A call to tear down the Qasr ElEini wall – a street blockade by state forces made of cement blocks – is fulfilled today. Much as I wanted and had planned to, I couldn’t be there, but here’s the story of a people bringing down a wall through their city.
The wall in Qasr ElEini Street is one of eight erected by state forces across various city center streets, main arteries of Cairo, over three episodes of violent clashes with protestors and demonstrators.

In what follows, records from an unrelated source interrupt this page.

Estimated by a model fitted to DFT

aluminum arsenide (110) covered by Pt₂Si₃(0001) / ML-r2SCAN+rVV10 (remark: this method failed a lab check: work of separation) / work of separation 1.3 J m-2
Pm-3m HoTl(100) on P63/mmc ZrNi3(0001) / ML-r2SCAN+rVV10 / work of separation 3.3 J m-2
CaAgAs(101̄0) covered by hafnium(0001) / ML-r2SCAN+rVV10 (remark: this method failed a lab check: work of separation) / work of separation 2.9 J m-2
titanium hydride (101) covered by Co₂Al₉(101) / ML-r2SCAN+rVV10 / work of separation 2.3 J m-2
Pbcn Mo2C(101) on P42/nmc ZrO2(101) / ML-r2SCAN+rVV10 (remark: this method failed a lab check: work of separation) / work of separation 1.9 J m-2
TiIr₃(110) covered by copper(110) / ML-r2SCAN+rVV10 / work of separation 4 J m-2
R-3m Bi3Se4(0001) on P63/mmc WB2(0001) / ML-r2SCAN+rVV10 / work of separation 3.2 J m-2
pentaniobium trisilicide (100) covered by gadolinium antimonide (100) / ML-r2SCAN+rVV10 / work of separation 2.6 J m-2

These calculated values have been blurred a little, so none is exact

{"compound": "m-HfO2", "system": "Si_Hf–C_O center", "method": "approximate DFT-HSE06", "binding energy (positive if they attract) (C_O(+3) + Si_Hf(0) → C_O–Si_Hf(+3)) [eV]": 2.83}
{"compound": "hexagonal GaN", "system": "Fe_Ga–C_N center", "method": "approximate DFT-HSE06", "binding energy (positive if they attract) (C_N(-1) + Fe_Ga(0) → C_N–Fe_Ga(-1)) [eV]": 0.1}
{"compound": "4H-SiC", "space_group": "P63mc", "system": "N_i–C_i center", "method": "approximate DFT-HSE06", "remark": "N_i can rearrange into a lower defect", "binding energy (positive if they attract) (between neutral defects) [eV]": 3.82}
{"compound": "HfZrO4", "space_group": "Pc", "system": "F on O's site next to Mg on Hf's site, an ordered alloy", "method": "approximate DFT-HSE06", "binding energy (positive if they attract) (Fermi level at the conduction band's bottom) [eV]": 0.29}
{"compound": "bixbyite In2O3", "system": "W_In–C_O center", "method": "approximate DFT-HSE06", "remark": "a level of C_O–W_In may be missing", "binding energy (positive if they attract) (C_O(+2) + W_In(+3) + 4 e⁻ → C_O–W_In(+1)) [eV]": 2.5}
{"compound": "θ-Al2O3", "space_group": "C2/m", "system": "V_Al–F_O center", "method": "approximate DFT-HSE06", "remark": "v_Al(-3) may not be converged", "binding energy (positive if they attract) (F_O(+1) + v_Al(-3) → F_O–v_Al(-2)) [eV]": 2.76}
{"compound": "α-quartz SiO2", "space_group": "P3221", "system": "C on O's site next to S on O's site", "method": "approximate DFT-HSE06", "binding energy (positive if they attract) (C_O(0) + S_O(0) → C_O–S_O(0)) [eV]": 0.8}
{"compound": "wurtzite AlN", "space_group": "P63mc", "system": "Si_Al–Sc_Al center", "method": "approximate DFT-HSE06", "binding energy (positive if they attract) (Sc_Al(0) + Si_Al(-1) → Sc_Al–Si_Al(-1)) [eV]": 0.71}
{"compound": "baddeleyite (ZrO2)", "system": "H_i–F_i center", "method": "approximate DFT-HSE06", "remark": "F_i–H_i can rearrange into a lower defect; F_i can rearrange into a lower defect", "binding energy (positive if they attract) (Fermi level at the conduction band's bottom) [eV]": 0.27}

Estimated by a model fitted to DFT

We ran ML-estimated r2SCAN+rVV10 on a Ti8Se3(001)/Co2MnGe(110) stack and found that its work of interfacial separation is 3.36 J/m^2. We ran ML-estimated r2SCAN+rVV10 on TiSi(110) (FeB structure) with an In(101) overlayer (remark: this method has passed no lab check, and failed one on pairs that react) and found that its work of separation (WoS) is 1.5 J/m^2. When a Ti(10-10)/BaTe(100) stack is calculated with ML-estimated r2SCAN+rVV10 (remark: this method failed a lab check: work of separation), the work of interfacial separation is 1.19 J/m^2. When a Hf5Si3(0001)/PtSn2(111) stack is calculated with ML-estimated r2SCAN+rVV10, the work of interfacial separation is 3.11 J/m^2. We ran ML-estimated r2SCAN+rVV10 on a ZrRu(110)/LiGa(111) stack and found that its work of interfacial separation is 2.1 J/m^2. We ran ML-estimated r2SCAN+rVV10 on a Pb(100)/Ir3Si4(100) stack and found that its work of interfacial separation is 1.69 J/m^2. We ran ML-estimated r2SCAN+rVV10 on a SrSn(111)/YOF(01-12) stack (remark: this method failed a lab check: work of separation) and found that its work of interfacial separation is 0.6 J/m^2. When a Tb(0001)/ThS2(001) stack is calculated with ML-estimated r2SCAN+rVV10 (remark: this method failed a lab check: work of separation), the work of interfacial separation is 2.38 J/m^2. When Cmc21 Cs2S3(010) on Pm-3m Sr3BiN(110) is calculated with ML-estimated r2SCAN+rVV10, the work of interfacial separation is 0.54 J/m^2. When Im-3m Na(100) on I4/mcm CuAl2(211) is calculated with ML-estimated r2SCAN+rVV10, the work of interfacial separation is 1.08 J/m^2. When a Co2MnGe(110)/YScO3(001) stack is calculated with ML-estimated r2SCAN+rVV10 (remark: this method failed a lab check: work of separation), the work of interfacial separation is 2.13 J/m^2. When a Dy(0001)/ZrS(001) stack is calculated with ML-estimated r2SCAN+rVV10, the work of interfacial separation is 1.81 J/m^2.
Neither calculated nor measured, every value below is a machine-learned model's estimate of what the named method would find. Some random noise has been added.

[ML-predicted r²SCAN] The energy of segregation (dopant at the optimal interface site minus dopant in the semiconductor) for the LaGe (relaxed from COD 7222537)/SiGe(001) heterointerface hosting carbon substituting for Si (remark: an idealized interface) is -0.3 eV.
Q: What is the ML-predicted r²SCAN segregation energy (dopant energy at the best interface site minus that inside the semiconductor) for the magnesium-on-Si substitution where YNi meets Si(001) (remark: an idealized interface)? A: -1.97 eV.
Using ML-predicted r²SCAN, we find that the bulk-to-interface segregation energy for antimony at a site normally held by Si in the interfacial region of HfIr3/SiGe(110) (remark: an idealized interface) is about -0.9 eV.
In this work, the segregation energy (minimum dopant energy over interface sites minus its energy within the semiconductor) for the ScIn3/SiGe(001) heterointerface hosting the Al_Si substitutional defect (remark: an idealized interface) at the ML-predicted r²SCAN level is -0.9 eV.
Surrogate-model predictions

{"compound": "4H-SiC", "space_group": "P63mc", "system": "Si on C's site next to a vacancy of Si", "method": "ML-HSE06", "remark": "shallow levels aren't counted", "(2+/+) defect level above the top of the valence band [eV]": 0.34}
{"compound": "beta-Ga2O3", "space_group": "C2/m", "system": "Al on Ga's site next to Cd on Ga's site", "method": "surrogate HSE06", "remark": "shallow levels aren't counted", "(0/-) defect level above the top of the valence band [eV]": 0.95}
{"compound": "rhombohedral LaAlO3", "space_group": "R-3c", "system": "B on Al's site next to Zn on Al's site", "method": "ML-estimated HSE06", "remark": "shallow levels aren't counted", "(0/-) defect level above the top of the valence band [eV]": 0.85}
{"compound": "hexagonal La2O3", "space_group": "P-3m1, no. 164", "system": "B-Li pair (B_La–Li_i)", "method": "ML-HSE06", "remark": "shallow levels aren't counted", "(2+/+) defect level above the top of the valence band [eV]": 0.72}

Surrogate-model predictions

Within surrogate r²SCAN+rVV10, tetragonal InBi(001) on trigonal BaSb$_{2}$O$_{6}$(10$\bar{1}$2) (remark: this method failed a lab check: work of separation) is found to have a work per unit area to separate the interface into two free surfaces of 0.45 J m⁻².
Within surrogate r²SCAN+rVV10, Y(0001) on SrSnO3(001) (orthorhombic perovskite structure) (remark: this method failed a lab check: a work of adhesion's change between two substrates) is found to have a reversible work per unit area to separate the interface into two free surfaces of 4.36 J m⁻².
α-Cr$_{2}$O$_{3}$(0001) on zinc-blende AlSb(111)B was studied in surrogate r²SCAN+rVV10, where its work per unit area to separate the interface into two free surfaces equals 2.05 J m⁻².
Within surrogate r²SCAN+rVV10, Pm-3m ScPt(110) on P42/mnm RuO2(100) is found to have a work per unit area to separate the interface into two free surfaces of 3.34 J m⁻².
Within surrogate r²SCAN+rVV10, cubic LiBr(110) on tetragonal PbTiO$_{3}$(100) is found to have a work per unit area to separate the interface into two free surfaces of 0.68 J m⁻².
Within surrogate r²SCAN+rVV10, Co(0001) on a Sb$_{2}$O$_{3}$(100) substrate (remark: this method failed a lab check: a work of adhesion's change between two substrates) is found to have a reversible work per unit area to separate the interface into two free surfaces of 0.67 J m⁻².
orthorhombic IrGe(001) on rhombohedral TlSbTe$_{2}$(11$\bar{2}$0) was studied in surrogate r²SCAN+rVV10 (remark: this method failed a lab check: work of separation), where its work per unit area to separate the interface into two free surfaces equals 1.07 J m⁻².
Within surrogate r²SCAN+rVV10, SiO$_{2}$(001) [P4$_{1}$2$_{1}$2] on cubic RbCl(100) is found to have a work per unit area to separate the interface into two free surfaces of 0.66 J m⁻².
orthorhombic CoGe$_{2}$(111) on scheelite-type SrZnF$_{4}$(001) was studied in surrogate r²SCAN+rVV10 (remark: this method failed a lab check: work of separation), where its work per unit area to separate the interface into two free surfaces equals 0.41 J m⁻².
Within surrogate r²SCAN+rVV10, hexagonal Ti(0001) on tetragonal CoGa$_{3}$(001) is found to have a work per unit area to separate the interface into two free surfaces of 3.92 J m⁻².
orthorhombic Sr$_{3}$As$_{4}$(110) on orthorhombic SiSe$_{2}$(010) was studied in surrogate r²SCAN+rVV10, where its work per unit area to separate the interface into two free surfaces equals 0.39 J m⁻².
Within surrogate r²SCAN+rVV10, cubic Nb$_{3}$Sn(110) on hexagonal WB$_{2}$(0001) is found to have a work per unit area to separate the interface into two free surfaces of 4.85 J m⁻².
Ce(001) on a NiSi$_{2}$(110) substrate was studied in surrogate r²SCAN+rVV10 (remark: this method has passed no lab check, and failed one on pairs that react), where its reversible work per unit area to separate the interface into two free surfaces equals 3.32 J m⁻².
Within surrogate r²SCAN+rVV10, orthorhombic FeAl$_{6}$(001) on bcc Mo(100) is found to have a work per unit area to separate the interface into two free surfaces of 4.44 J m⁻².
Within surrogate r²SCAN+rVV10, Fm-3m CoSi2(111) on C2/m Sc2Si2O7(010) (remark: this method failed a lab check: work of separation) is found to have a work per unit area to separate the interface into two free surfaces of 1 J m⁻².
trigonal SiO$_{2}$(01$\bar{1}$1) on cubic RbCl(110) was studied in surrogate r²SCAN+rVV10, where its work per unit area to separate the interface into two free surfaces equals 0.77 J m⁻².
Sn(100) on NaTaO3(001) (orthorhombic perovskite structure) was studied in surrogate r²SCAN+rVV10 (remark: this method failed a lab check: a work of adhesion's change between two substrates), where its reversible work per unit area to separate the interface into two free surfaces equals 0.49 J m⁻².
Zn(0001) on a WO$_{3}$(010) substrate was studied in surrogate r²SCAN+rVV10 (remark: this method failed a lab check: a work of adhesion's change between two substrates), where its reversible work per unit area to separate the interface into two free surfaces equals 0.58 J m⁻².
La(111) on a KMgF$_{3}$(110) substrate was studied in surrogate r²SCAN+rVV10 (remark: this method failed a lab check: a work of adhesion's change between two substrates), where its reversible work per unit area to separate the interface into two free surfaces equals 0.73 J m⁻².
tetragonal InGaP$_{2}$(112) [zincblende (110)] on ilmenite-type CaSnO$_{3}$(10$\bar{1}$4) was studied in surrogate r²SCAN+rVV10, where its work per unit area to separate the interface into two free surfaces equals 1.44 J m⁻².
P63/mmc Zr2InN(0001) on R-3m Bi2Se3(0001) was studied in surrogate r²SCAN+rVV10 (remark: this method failed a lab check: work of separation), where its work per unit area to separate the interface into two free surfaces equals 2.65 J m⁻².
Ag(001) on N-ended Ta2N(0001) (ε-Fe2N structure) was studied in surrogate r²SCAN+rVV10 (remark: this method has passed no lab check, and failed one on pairs that react), where its reversible work per unit area to separate the interface into two free surfaces equals 1.38 J m⁻².
Within surrogate r²SCAN+rVV10, c-BN(100) on cubic RbAu(100) is found to have a work per unit area to separate the interface into two free surfaces of 0.99 J m⁻².
Within surrogate r²SCAN+rVV10, P-6m2 TaN(10-10) on P42/mnm SnO2(100) (remark: this method failed a lab check: work of separation) is found to have a work per unit area to separate the interface into two free surfaces of 0.88 J m⁻².
Within surrogate r²SCAN+rVV10, Re(0001) on a B-terminated TaB$_{2}$(0001) substrate (remark: this method has passed no lab check, and failed one on pairs that react) is found to have a reversible work per unit area to separate the interface into two free surfaces of 4.67 J m⁻².
Cmcm TaB(010) on P63/mmc Hf(0001) was studied in surrogate r²SCAN+rVV10, where its work per unit area to separate the interface into two free surfaces equals 5.03 J m⁻².
Within surrogate r²SCAN+rVV10, Fm-3m NaBr(100) on P-3m1 MgI2(01-11) is found to have a work per unit area to separate the interface into two free surfaces of 0.28 J m⁻².
Within surrogate r²SCAN+rVV10, hexagonal Hf$_{5}$Si$_{3}$(10$\bar{1}$0) on hexagonal Re(10$\bar{1}$0) is found to have a work per unit area to separate the interface into two free surfaces of 5.29 J m⁻².
Within surrogate r²SCAN+rVV10, Zn(0001) on a WO$_{3}$($\bar{1}$01) substrate (remark: this method failed a lab check: a work of adhesion's change between two substrates) is found to have a reversible work per unit area to separate the interface into two free surfaces of 0.68 J m⁻².
Fd-3m YPt2(100) on R-3m HgIn(10-14) was studied in surrogate r²SCAN+rVV10, where its work per unit area to separate the interface into two free surfaces equals 2.35 J m⁻².
Within surrogate r²SCAN+rVV10, tetragonal ZrH$_{2}$(112) on orthorhombic Nb$_{2}$B$_{3}$(111) is found to have a work per unit area to separate the interface into two free surfaces of 3 J m⁻².
Within surrogate r²SCAN+rVV10, tetragonal Ta$_{2}$Se(001) on body-centered tetragonal In(101) is found to have a work per unit area to separate the interface into two free surfaces of 0.54 J m⁻².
These calculated values have been blurred a little, so none is exact

Q: What does approximate HSE06 give for the Cl–F complex (Cl_O–F_i) in monoclinic ZrO2 [P21/c, #14]?
A: The transition level above valence band (0/-1) is 4.72 eV.

Q: What does approximate HSE06 give for Al on Hf's site next to Sc on Hf's site in HfZrO4 [Pc] (an ordered alloy) (remark: the host may rearrange around Al_Hf–Sc_Hf(0))?
A: The transition level above valence band (0/-2) is 1.69 eV.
Machine-learning estimates, not calculations

Fm-3m Rb2Se(111) on R-3m Sb2Te3(0001)
functional: ML-r²SCAN+rVV10
work of separation per unit area: 0.2 J/m²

Machine-learning estimates, not calculations

Task: estimate the ML-estimated hybrid DFT (HSE06) result for Bi migration by the interstitial mechanism in GaAs (F-43m) (zinc-blende, charge +1).
Answer: migration barrier 1.04 eV

Q: What does estimated DFT (r2SCAN) give for Ga migration by the vacancy mechanism in ZrN (Fm-3m) (rock-salt, on Zr's site, paired with a vacancy of Zr)?
A: The migration barrier is 3.72 eV.

Q: What does estimated hybrid DFT (HSE06) give for interstitial P (P_{i}) diffusion in hafnium(IV) silicate (I41/amd) (zircon-type, +1 charge state)?
A: The migration barrier is 1.18 eV.

Task: estimate the ML-estimated hybrid DFT (HSE06) result for Ga migration by the interstitial mechanism in LiTaO3 (R3c) (rhombohedral, charge +1).
Answer: migration barrier 0.94 eV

This is a post about my experience of walled-in Cairo, I ended it wondering “how long our inconvenience and physical oppression by these occupying walls will take before it causes us to rise up and reclaim what is ours as citizens: our city, our streets, our spaces.”. Sure enough, the start of this week saw a call on Facebook to tear down the Qasr ElEini wall, and I was stoked.
Tearing down the wall is to me an instance of action, revolutionary if you will, that is not grey: despite coinciding with a sit-in started by the Ultras Ahlawy – who are decrying the Port Said Massacre, objecting the penalties on ElMasry Club and its scapegoating, and demanding accountability and punishment for those responsible for the death of 74 (according to official statements) of its members – and who, to avoid any potential clashes with security forces dissociated themselves from the initiative, and despite the never absent risk of clashes between security forces and the demonstrators, this action, to me, is pure from any what-ifs or buts or calculative “reasoning”, this is the action of oppressed citizens rising up to physically, in the most material sense of the word, reclaim their space and free themselves from a constraint to their mobility imposed on them by their state.
After the wall was partially torn down, there were indeed some sporadic fear-mongering accounts on twitter of security preparations and teargas; the event did however end peacefully.
If there is anything that takes away from my excitement and joy and sense of pride and liberation it is that I couldn’t be there today to partake in this action, but there are six more walls to go.